Poly(o-toluidine) Nanowires Based Organic Field Effect Transistors: A Study on Influence of Anionic Size of Dopants and SWNTs as a Dopant

Abstract

Poly(o-toluidine) [P(OT)] nanowires electrode junction based organic field effect transistors (OFETs) with back-gated architecture are demonstrated. P(OT) nanowires have been site specifically synthesized to bridge Au micropatterns on Si/SiO2 substrate by facile galvanostatic route. Dopants with various sizes of anions have been employed during electrochemical synthesis of nanowires to study the possible impact of the same on electrochemical, morphological, spectroscopic, electrical, and FET characteristics. Observations show that varying the size of dopants significantly modulates crucial characteristic features of the FETs especially charge carrier mobility (mu) and on-off ratio (I-on/I-off).

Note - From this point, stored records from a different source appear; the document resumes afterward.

# Values estimated by a neural network for possibly hypothetical materials

Calculations on the (1-10) surface of Bi16Sc15NbO48 (space group P1) with ML-r²SCAN yield an ionization energy of 3.46 eV.
With ML-r²SCAN, we obtain for the WH2 (01-12) surface (space group R-3m, rhombohedral) a surface energy of 0.80 J/m2.
Calculations on Co21Mo2Ru14Rh3 (space group Immm, orthorhombic) with ML-r²SCAN yield a plasma frequency of 3.30 eV.
Calculations on the interchange of one Ge atom and one Si atom in GaGeSi2N5 (space group P2_1/m, monoclinic) (charge: 0) with ML-r²SCAN yield an energy to exchange two nearby atoms of -0.08 eV.
Calculations on a chlorine-for-oxygen substitution (Cl_O) in C10H6S2O4 (space group P-1, triclinic) with ML-r²SCAN+rVV10 with HSE06 band edges (remark: further charges may be stable) yield a transition level above valence band (0/-1) of 2.62 eV.
With ML-r²SCAN+rVV10, we obtain for the Sr6RhPt (11-21) surface (space group P6/mmm, hexagonal) a work function of 2.61 eV.
Calculations on Na-doped Ir at 400 K with ML-r²SCAN yield a free energy of segregation to grain boundaries of -1.01 eV.
Calculations on Mg6Cr6CdGaHg2S19 (space group P-1, triclinic) with ML-r²SCAN yield a static dielectric constant of 12.2.
Calculations on the Ba3Cu2Fe2O5Se2 (001) surface (space group I4/mmm, tetragonal) (from the bulk band edges) with ML-HSE yield an ionization energy of 5.21 eV.
Calculations on non-crystalline (SnO2)0.593(ZrO2)0.18(ZnO)0.169(Ga2O3)0.058 with ML-r²SCAN (remark: a learned potential made the glass) yield a static dielectric constant of 15.5.
With ML-r²SCAN, we obtain for Ti and Pu on each other's sites in PuTi7C8 (space group Fm-3m) (charge: 0) an energy to exchange two nearby atoms of 0.23 eV.
With ML-r²SCAN, we obtain for Ta3V3B4 (space group Amm2, orthorhombic) a plasma frequency of 4.07 eV.
Calculations on the strontium gallium sulfide (010) surface (space group Cccm, orthorhombic) (from the bulk band edges) with ML-HSE yield an ionization energy of 5.01 eV.
With ML-r²SCAN, we obtain for K6ZnAg3I11 (space group Pbcm, orthorhombic) an electronic permittivity by r2SCAN of 3.52.
Calculations on the c-BN(001)/V2C interface with ML-r²SCAN with HSE06 band edges (remark: this method failed a lab check) yield an electron barrier of 3.04 eV.
With ML-r²SCAN, we obtain for an amorphous SiO2/HfO2 stack with an oxide layer whose cations are 75% terbium and 25% niobium (remark: a learned potential made the glass; this method failed a lab check; the HfO2 is largely crystalline) a threshold shift of -0.285 V.
With ML-r²SCAN with hybrid band edges, we obtain for a-Y0.8Ta0.2O1.7/ML MoTe2 (remark: a learned potential made the glass; this method failed a lab check) an electron barrier of 2.59 eV.
Calculations on P-3m1 CaZn2P2(10-11) on Ibam Na3AgO2(110) with ML-r²SCAN+rVV10 with HSE06 band edges yield a valence offset (film less substrate) of 1.25 eV.
Calculations on the SrCu2Se2 (01-11) surface (space group P-3m1, trigonal) with ML-r²SCAN yield an ionization energy of 3.77 eV.
With ML-r²SCAN+D3, we obtain for non-crystalline Al19As12Te69 (remark: a learned potential made the glass) a predicted gap without tail states of 1.08 eV.
Calculations on Ba4Mg5Ta8Se9S12 (space group Cmcm) with ML-HSE yield a predicted band gap of 0.91 eV.
Calculations on Ba2SrB2S6 (space group C2/m, monoclinic) with ML-r²SCAN yield a hole mass of 0.89 m_e.
Calculations on a nitrogen-for-arsenic substitution (N_As) in K3Ag3As2 (space group R-3m, rhombohedral) with ML-r²SCAN+rVV10 with HSE06 band edges (remark: further charges may be stable) yield a transition level above valence band (+1/0) of 0.15 eV.
Calculations on the InGaAs2(001)/NiSb2 interface with ML-r²SCAN yield an interface energy of 0.81 J/m².
Calculations on the Cmcm ZrSi(111)/Fm-3m Na2S(111) interface with ML-r²SCAN+rVV10 (remark: this method failed a lab check) yield a work of separation of 0.52 J/m².
Calculations on Ra8Co3As8WO32 (space group P-1) (at 300 K) with ML-r²SCAN+U yield an isotopically pure lattice thermal conductivity of 0.98 W/(m K).
With ML-r²SCAN, we obtain for amorphous Fe50B39Li4P7 (remark: a learned potential made the glass; the modulus is about 15% above a fully relaxed glass's) a Young's modulus of 204 GPa.
Calculations on CsCdInF6 (space group P-1, triclinic) with ML-r²SCAN yield a hole mass of 8.4 m_e.
Calculations on Pnma ZrPtGe(001) on Imma SiB3(110) with ML-r²SCAN+rVV10 (remark: this method failed a lab check) yield a work of separation of 2.97 J/m².
With ML-r²SCAN, we obtain for ordered LaTaSi0.5Sn0.5MoN (space group P4/nmm, tetragonal) a predicted band gap of 0.00 eV.
Calculations on Fe3Ce7B2 (space group F222) with ML-r²SCAN yield a shear modulus of 20.7 GPa.
Calculations on Y5Ga2Ge (space group I4/mcm) with ML-r²SCAN yield a phonon-limited resistivity at 300 K of 143 μΩ cm.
{"compound": "NiRh2", "space_group": "Immm", "method": "ML-DFT (r2SCAN)", "free-carrier plasma frequency [eV]": 6.3}
{"compound": "CsCuTe", "space_group": "Pnma", "method": "ML-DFT (r2SCAN)", "isotopically pure average lattice thermal conductivity at room temperature (r2SCAN, BTE) [W m-1 K-1]": 0.5}
{"compound": "Pd2B on Cd2SeTe(001)", "method": "ML-DFT (r2SCAN)", "interfacial energy σ [J/m2]": 0.6}
{"compound": "amorphous Mg60Ta27As13 oxide", "method": "an ML model of a learned potential", "density (d) [g/cc]": 5.0}
{"compound": "amorphous Ta0.81Y0.19O1.2N0.74", "method": "ML-DFT (r2SCAN)", "remark": "a learned potential made the glass", "estimated band gap including tail states [eV]": 2.6}
{"compound": "interface of In0.1875Ga0.8125As0.25Sb0.75 with In0.25Al0.75As0.1875Sb0.8125, pseudomorphic on InP(001)", "method": "ML-HSE06 with spin–orbit coupling", "remark": "this method failed a lab check", "Ec(second layer) - Ec(first layer) [eV]": 0.3}
{"compound": "Fm-3m SrF2(110) on P63/mmc Mo2GaC(0001)", "method": "ML-r2SCAN+rVV10", "remark": "this method failed a lab check", "W_sep [J/m2]": 1.0}
{"compound": "Sr3BaCu2O6", "space_group": "Cm", "system": "at 300 K", "method": "ML-DFT (r2SCAN)", "isotopically pure lattice thermal conductivity [W m-1 K-1]": 5}
{"compound": "amorphous Ge21Si29As50 (at.%)", "method": "ML-r2SCAN+rVV10", "remark": "a learned potential made the glass", "mass per unit volume [g/cc]": 4.4}
{"compound": "NaLiZrTeS2", "space_group": "Cmcm", "method": "ML-DFT (r2SCAN)", "effective hole mass [m0]": 0.4}
{"compound": "SrCaAlTaO6", "space_group": "F-43m", "system": "T/K = 300", "method": "ML-DFT (r2SCAN)", "isotopically pure lattice thermal conductivity [W m-1 K-1]": 5}
{"compound": "ZrTi5Zn6", "space_group": "Immm", "method": "ML-DFT (r2SCAN)", "free-carrier plasma frequency [eV]": 1.8}
{"compound": "RuPd", "space_group": "P4/mmm", "system": "(001) face", "method": "ML-DFT (r2SCAN)", "E_surf [J/m2]": 2.0}
{"compound": "Ba4AgGa", "space_group": "P4/mmm", "method": "ML-r2SCAN+rVV10", "estimated band gap [eV]": 0.0}
{"compound": "Ni2CoMoO6", "space_group": "C2/m", "system": "(001) surface, from the bulk band edges", "method": "ML-r2SCAN+U", "ionization potential (IP) [eV]": 5.6}
{"compound": "V3B2/InGaP2(110)", "method": "ML-DFT (r2SCAN)", "interfacial energy σ [J/m2]": 1.1}
{"compound": "Cs5Cd4ReO10", "space_group": "C2/m", "system": "(151) surface", "method": "ML-r2SCAN+rVV10", "ionization potential (IP) [eV]": 3.4}
{"compound": "Ti4P3C2", "space_group": "Cmcm", "system": "(130) face", "method": "ML-DFT (r2SCAN)", "workfunction [eV]": 4.5}
{"compound": "ErTaC2", "space_group": "P-6m2", "method": "ML-DFT (PBEsol)", "bulk modulus B0 [GPa]": 223}
{"compound": "β-Zr2N2S(0001) deposited on chalcopyrite AgAlTe2(101)", "method": "ML-r2SCAN+rVV10", "remark": "this method failed a lab check", "W_sep [J/m2]": 0.5}
{"compound": "SrAgTaSe4", "space_group": "P21/m", "method": "ML-hybrid DFT (HSE06)", "estimated band gap [eV]": 2.4}
{"compound": "amorphous Fe62Si38 oxynitride with 40% N", "method": "ML-r2SCAN with HSE06's shift", "remark": "a learned potential made the glass; this method failed a lab check", "estimated Tauc gap [eV]": 3.5}
{"compound": "CaNb2O6", "space_group": "P-31m", "method": "ML-DFT (r2SCAN)", "remark": "without LO-TO splitting", "highest phonon wavenumber at q = 0 (without LO–TO splitting) [cm⁻¹]": 741}
{"compound": "RhSb on Ge(111)", "method": "ML-r2SCAN with HSE06 band edges", "remark": "this method failed a lab check", "ΦBn [eV]": 0.7}
{"compound": "Mn6Sc2O9", "space_group": "P-31m", "method": "ML-DFT (r2SCAN)", "modulus of rigidity [GPa]": 64}
{"compound": "InAs0.6875P0.3125/In0.1875Al0.8125As0.75Sb0.25 on Ge(110)", "method": "ML-HSE06 with spin–orbit coupling", "remark": "this method failed a lab check", "Ec(second layer) - Ec(first layer) [eV]": 0.5}
{"compound": "Ir3La2", "space_group": "R32", "method": "ML-DFT (r2SCAN)", "resistivity ρ at 300 K [μΩ-cm]": 120}
{"compound": "YSnCo", "space_group": "P-62m", "system": "paired Sn-on-Y and Y-on-Sn antisites, charge: 0", "method": "ML-DFT (r2SCAN)", "energy required to interchange two atoms on nearby lattice sites [eV]": 2.8}
{"compound": "amorphous Al0.81Si0.19O0.76N0.55", "method": "ML-r2SCAN+rVV10", "remark": "a learned potential made the glass", "Young modulus [GPa]": 190}
{"compound": "BeZn14Cd2Ge2P34", "space_group": "C2/m", "method": "ML-DFT (r2SCAN)", "estimated band gap [eV]": 0.8}
{"compound": "amorphous Ga0.6W0.4O1.38N0.48", "method": "ML-r2SCAN+rVV10", "remark": "a learned potential made the glass", "mass per unit volume [g/cc]": 5.9}
{"compound": "ErCo3B2", "space_group": "P6/mmm", "method": "ML-DFT (r2SCAN)", "resistivity ρ at 300 K [μΩ-cm]": 18}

A probable model of the observed behavior suggests the anionic size of the dopants to be a dominant factor in deciding the conduction behavior of the FETs, and such rationalization is supported by spectroscopic and electrical data obtained. The device fabricated with carboxylated SWNTs as dopant exhibited superior FET properties than its counterparts in terms of mu = 3.17 X 10(-4) cm(2) V-1 s(-1) and I-on/I-off = 1.85 X 10(4).